You all are used to this blog primarily talking about crime fiction, but-- believe it or not-- I'm not All Crime Fiction All the Time. I occasionally sneak something else into the mix, and today that "something else" is going to be a book that isn't a mystery.
*GASP* It's shocking, I know!
There are some non-fiction writers who've spoiled me because they have the knack of writing about their subjects in such a way that you'd swear you were reading the best fiction. I've always been interested in history, but I've lost count of the number of books that were an absolute chore to slog through because the author's writing style was so dull and dusty. Well, you can't accuse Erik Larson of that. With books like Isaac's Storm about the hurricane that almost wiped out Galveston, Texas in 1900 and The Devil in the White City about a serial killer on the loose at the 1893 Chicago World's Fair, I've learned that he can tell you exactly what happened in such a way that you can't turn the pages fast enough.
When I learned that Larson had a new book coming out, it was cause for celebration-- especially since he'd chosen to write about one of my favorite historical figures, Winston Churchill. Let's find out more about The Splendid and the Vile: A Saga of Churchill, Family, and Defiance During the Blitz...
|Available March 3, 2020!|
"On Winston Churchill’s first day as prime minister, Hitler invaded Holland and Belgium. Poland and Czechoslovakia had already fallen, and the Dunkirk evacuation was just two weeks away. For the next twelve months, Hitler would wage a relentless bombing campaign, killing 45,000 Britons (30,000 of them Londoners) and destroying two million homes. It was up to Churchill to hold the country together and persuade President Franklin Roosevelt that Britain was a worthy ally–that she was willing to fight to the end.

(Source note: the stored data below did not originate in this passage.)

Simulation summary

Compound & Symmetry & Case & Theory & Remark & Result \\
\hline
orthorhombic CdO6Pt3 (021) surface & Cmmm, no. 65 & - & DFT (r2SCAN) & on (021), with the saddle 1.11 eV below the gas & activation barrier Ea for dissociating gaseous H2O on the surface with the exchange-correlation functional employed 0.00 eV \\
KInO2 & R-3m & (10-14) surface & DFT (r2SCAN) & on (10−14), with the saddle 0.61 eV below the gas & activation barrier Ea for dissociating gaseous H2O on the surface with the exchange-correlation functional employed 0.00 eV \\
monoclinic AsCuGeTe (001) surface & C2/m, no. 12 & - & r2SCAN+rVV10 & on (001), O next to Te, H to As & activation barrier Ea for dissociating gaseous H2O on the surface with the exchange-correlation functional employed 1.14 eV; activation barrier Ea for H2O(ads) dissociation with the exchange-correlation functional employed 1.40 eV; H2O dissociation TS energy (functional used in this trial) 1.14 eV; energy of side-by-side H2O dissociation products with the DFT functional chosen for the trial 1.09 eV \\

In The Splendid and the Vile, Erik Larson shows, in cinematic detail, how Churchill taught the British people “the art of being fearless.” It is a story of political brinksmanship but also an intimate domestic drama, set against the backdrop of Churchill’s prime-ministerial country house, Chequers, and his wartime residence, Ditchley, where Churchill and his entourage go when the moon is brightest and the bombing threat is highest. Drawing on a wealth of untapped sources, including recently declassified files, intelligence reports, and personal diaries only now available, Larson provides a new lens on London’s darkest year through the day-to-day experience of Churchill and his family: his wife, Clementine; their daughters, Sarah, Diana, and the youngest, Mary, who chafes against her parents’ wartime protectiveness; their son, Randolph, and his beautiful, unhappy wife, Pamela; her illicit lover, a dashing American emissary; and the cadre of close advisors who comprised Churchill’s “Secret Circle,” including his dangerously observant private secretary, John Colville; newspaper baron Lord Beaverbrook; and the Rasputin-like Federick Lindemann.

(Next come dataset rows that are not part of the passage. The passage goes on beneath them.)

Simulation summary

beta-Ga₂O₃ (C2/m) containing 1.6×10²¹ iodine atoms per cubic centimeter in place of 2.78% of its oxygen atoms, periodic array of neutral dopants, site beside 3 Ga (1 of them tetrahedral), at the undoped r2SCAN lattice, no spin-orbit coupling by HSE06 on r2SCAN geometries (remark: not checked against measurements; forms that distort the whole host were lower) -> change in energy with doping of the lowest level arising from valence band edge splitting -0.146 eV, spectral weight in the lowest-energy level arising from valence band edge splitting 53 %, doping-induced shift of the second-lowest sublevel of the split valence band edge -0.050 eV, spectral weight w of the second-lowest-lying state split from the VB edge 18 %, shift on doping of the third-lowest level into which the valence band edge splits 1.068 eV, spectral weight of the third-lowest level into which the valence band edge splits 13 %
1.0×10²¹ cm⁻³ Al-doped SiC (polytype 4H, P63mc, C-site dopant fraction 2.08%), ordered array of neutral impurities on hexagonal (h) sites, 4 nearest-neighbor Si, pure host's r2SCAN lattice, local symmetry 3m, spin-orbit coupling neglected by r²SCAN (remark: not checked against measurements; another form is close in energy, and other methods may prefer it; the valence band edge is ill-defined) -> shift of the lowest majority-spin VBM-derived level upon doping -0.202 eV, spectral weight of the lowest majority-spin VBM-derived level 72 %, ΔE_VBM (doped − undoped, 2nd-lowest sublevel, maj. spin) 0.917 eV, spectral weight of the second-lowest-energy component of the split valence band maximum in the majority-spin channel 22 %
1.3×10²¹ cm⁻³ Sn-doped SiC (polytype 4H, P63mc, C-site dopant fraction 2.78%), ordered array of neutral impurities on hexagonal (h) sites, 4 nearest-neighbor Si, pure host's r2SCAN lattice, local symmetry 3m, spin-orbit coupling neglected by LAK on r2SCAN geometries (remark: not checked against measurements; another form is close in energy, and other methods may prefer it; the valence band edge is ill-defined) -> change in energy with doping of the lowest level arising from valence band edge splitting -0.213 eV, spectral weight in the lowest-energy level arising from valence band edge splitting 76 %, doping-induced shift of the second-lowest sublevel of the split valence band edge 1.423 eV, spectral weight w of the second-lowest-lying state split from the VB edge 17 %
4H-SiC (P63mc) at a substitutional Al doping level of 7.6×10²⁰/cm³ (1.56% of Si lattice sites), ordered array of neutral impurities on hexagonal (h) sites, 4 nearest-neighbor C, pure host's r2SCAN lattice, local symmetry 3m, spin-orbit coupling neglected by HSE06 on r2SCAN geometries (remark: not checked against measurements; another form is close in energy, and other methods may prefer it) -> change in energy with doping of the lowest level arising from valence band edge splitting -0.359 eV, spectral weight in the lowest-energy level arising from valence band edge splitting 8 %, doping-induced shift of the second-lowest sublevel of the split valence band edge 0.110 eV, spectral weight w of the second-lowest-lying state split from the VB edge 91 %
Sb-substituted 3C-SiC (F-43m, 1.56% of the C sublattice, dopant concentration 7.6×10²⁰ cm⁻³), non-SOC calculation, ordered array of neutral impurities, host at its undoped r2SCAN lattice constants by HSE06 on r2SCAN geometries (remark: not checked against measurements; the valence band edge is ill-defined) -> change in energy with doping of the lowest level arising from valence band edge splitting -0.190 eV, spectral weight in the lowest-energy level arising from valence band edge splitting 59 %, doping-induced shift of the second-lowest sublevel of the split valence band edge 0.362 eV, spectral weight w of the second-lowest-lying state split from the VB edge 38 %
InAs (F-43m) with Ge on 6.25% of the As sites (1.1×10²¹ cm⁻³), periodic array of neutral dopants, at the undoped r2SCAN+rVV10 lattice, no spin-orbit coupling by LAK on r2SCAN geometries (remark: not checked against measurements) -> change in energy with doping of the lowest level arising from valence band edge splitting -0.642 eV, spectral weight in the lowest-energy level arising from valence band edge splitting 8 %, doping-induced shift of the second-lowest sublevel of the split valence band edge 0.206 eV, spectral weight w of the second-lowest-lying state split from the VB edge 91 %
P6₃mc phase of ZnO with 1.39% of its zinc atoms replaced by gallium (5.9×10²⁰ cm⁻³), non-SOC calculation, ordered array of neutral impurities, host at its undoped r2SCAN lattice constants by LAK on r2SCAN geometries (remark: not checked against measurements) -> change in energy with doping of the lowest level arising from valence band edge splitting -0.268 eV, spectral weight in the lowest-energy level arising from valence band edge splitting 11 %, doping-induced shift of the second-lowest sublevel of the split valence band edge 0.007 eV, spectral weight w of the second-lowest-lying state split from the VB edge 86 %
tungsten-doped R3m InGaZnO₄ with a dopant concentration of 3.1×10²¹ cm⁻³ (25% of the zinc sites), Ga and Zn on separate crystal planes, periodically arranged neutral dopants, cell fixed to the undoped r2SCAN one, site point group m, spin-orbit interaction omitted by r²SCAN (remark: not checked against measurements; another form is close in energy, and other methods may prefer it; its carriers are neither clearly free nor bound; the valence band edge is ill-defined) -> shift of the lowest majority-spin VBM-derived level upon doping -1.170 eV, spectral weight of the lowest majority-spin VBM-derived level 8 %, ΔE_VBM (doped − undoped, 2nd-lowest sublevel, maj. spin) -1.062 eV, spectral weight of the second-lowest-energy component of the split valence band maximum in the majority-spin channel 7 %, shift on doping of the third-lowest level into which the valence band edge splits (majority spin) -0.941 eV, spectral weight of the third-lowest level into which the valence band edge splits (majority spin) 9 %
3.0×10²¹ cm⁻³ Sb-doped SiC (polytype 4H, P63mc, C-site dopant fraction 6.25%), ordered array of neutral impurities on hexagonal (h) sites, 4 nearest-neighbor Si, pure host's r2SCAN lattice, local symmetry 3m, spin-orbit coupling neglected by r²SCAN (remark: not checked against measurements; another form is close in energy, and other methods may prefer it; the valence band edge is ill-defined) -> shift of the lowest majority-spin VBM-derived level upon doping -0.390 eV, spectral weight of the lowest majority-spin VBM-derived level 65 %, ΔE_VBM (doped − undoped, 2nd-lowest sublevel, maj. spin) 1.776 eV, spectral weight of the second-lowest-energy component of the split valence band maximum in the majority-spin channel 24 %
4H-SiC (P63mc) at a substitutional Al doping level of 7.6×10²⁰/cm³ (1.56% of C lattice sites), ordered array of neutral impurities on hexagonal (h) sites, 4 nearest-neighbor Si, pure host's r2SCAN lattice, local symmetry 3m, spin-orbit coupling neglected by r²SCAN (remark: not checked against measurements; another form is close in energy, and other methods may prefer it) -> shift of the lowest majority-spin VBM-derived level upon doping -0.126 eV, spectral weight of the lowest majority-spin VBM-derived level 82 %, ΔE_VBM (doped − undoped, 2nd-lowest sublevel, maj. spin) 1.074 eV, spectral weight of the second-lowest-energy component of the split valence band maximum in the majority-spin channel 14 %
In₂O₃ in the Ia-3 structure with 3.12% substitution of In by Ta (9.5×10²⁰ cm⁻³), periodically repeated neutral dopants, site with 6 O neighbors and point symmetry 2, r2SCAN lattice constants of the pristine host, no SOC by TASK on r2SCAN geometries (remark: not checked against measurements; another form is close in energy, and other methods may prefer it) -> change in energy with doping of the lowest level arising from valence band edge splitting -0.300 eV, spectral weight in the lowest-energy level arising from valence band edge splitting 9 %, doping-induced shift of the second-lowest sublevel of the split valence band edge -0.060 eV, spectral weight w of the second-lowest-lying state split from the VB edge 81 %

The Splendid and the Vile takes readers out of today’s political dysfunction and back to a time of true leadership, when–in the face of unrelenting horror–Churchill’s eloquence, strategic brilliance, and perseverance bound a country, and a family, together."
For those of you who don't care for non-fiction or Winston Churchill, I know you probably didn't even bother reading this entire post (but I thought I'd mention you anyway). And that's perfectly all right. However, if you love mysteries, rest assured, that I'll be back to anticipating new crime fiction releases in the very near future!